The Most Reverend Glen John Provost
Bishop of Lake Charles
24th Sunday in Ordinary Time
September 13, 2009
Cathedral of the Immaculate Conception
“What good is it, my brothers and sisters, if someone says he has faith but does not have works?” James 2:14
A few years ago I came across an article in a newspaper (Wall Street Journal, 2006) analyzing religious practice in this country. It reported that more and more churches were concentrating less on a message of repentance, meaning a change of heart from sin, and more on a message of personal success. The message was health and wealth. Have God on your side and you will be prosperous and successful. Yet, is this what we read in the Gospel?
In the Gospel today, Jesus sounds a theme that He repeated throughout His ministry and teaching. As a matter of fact, He left His own personal example to follow in regards to it. “Whoever wishes to come after me must deny himself, take up his cross, and follow me. For whoever wishes to save his life will lose it, but whoever loses his life for my sake and that of the gospel will save it” (Mark 8:34-35). Jesus actually added these words not included in our reading for this Sunday. He continued, “What profit is there for one to gain the whole world and forfeit his life?” (Mark 8:36)). I hear no “comfort” Gospel here. I hear a teaching that requires self-sacrifice. I hear that if we wish to be saved, then we must lose ourselves in Christ. I hear that each of us has a cross. To deny it is to deny a fundamental link to Christ. To accept that cross as part of redemption is the prelude to eternal life. That is what I hear.

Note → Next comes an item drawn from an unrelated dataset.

At the LDA level, calcium copper nitride (Ca$_2$CuN$_2$) [I4/mmm, No. 139] shows a N(E) within ~0.4 eV of E$_F$ of 0.602 states/eV per atom.
According to HSE, Te replacing Se (TeSe) (site 2 of 2) in Cu$_2$CdSnSSe$_3$ [Cm, No. 8] (1 in 12) has a calculated HOMO-LUMO energy gap ΔE$_{HL}$ of 0.772 eV.
According to r²SCAN, Cu$_2$SiTe$_3$ [Cm, No. 8] has a N(E) within ~0.4 eV of E$_F$ of 0.157 states/eV per atom.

Not long ago someone asked me the question, “Why is everything in the Catholic Church so sad?” That is an interesting question. Catholicism for me has always been a very joyful thing. I think perhaps the person who posed that question thought that there should be more “with-it” activities in the Church. Perhaps there were implied questions of relevancy to current topics. The question is difficult for me to answer because I do not understand the operating premise. In other words, I do not know where the question is coming from.
Worship in the Catholic Church has always been, as it was for the Jews, a matter of sacrifice. Worship is simply what we offer God. Salvation is what God offers us. Worship is not really a question of coffee and donuts, fellowship, videos for the kids, or games for the pre-teens—as worthy as these may be and as necessary for establishing a sense of community in a parish or church. When I come to worship, I must have something to offer. I offer myself, but if the self I offer is grateful that I am not like everybody else, then what am I offering God? My pride? My hubris? If my offering only involves what God can do for me, then isn’t that like a child who only calls his parents when he needs something? Some might say, at least he is calling out to his parents. True, but what a pity there isn’t more.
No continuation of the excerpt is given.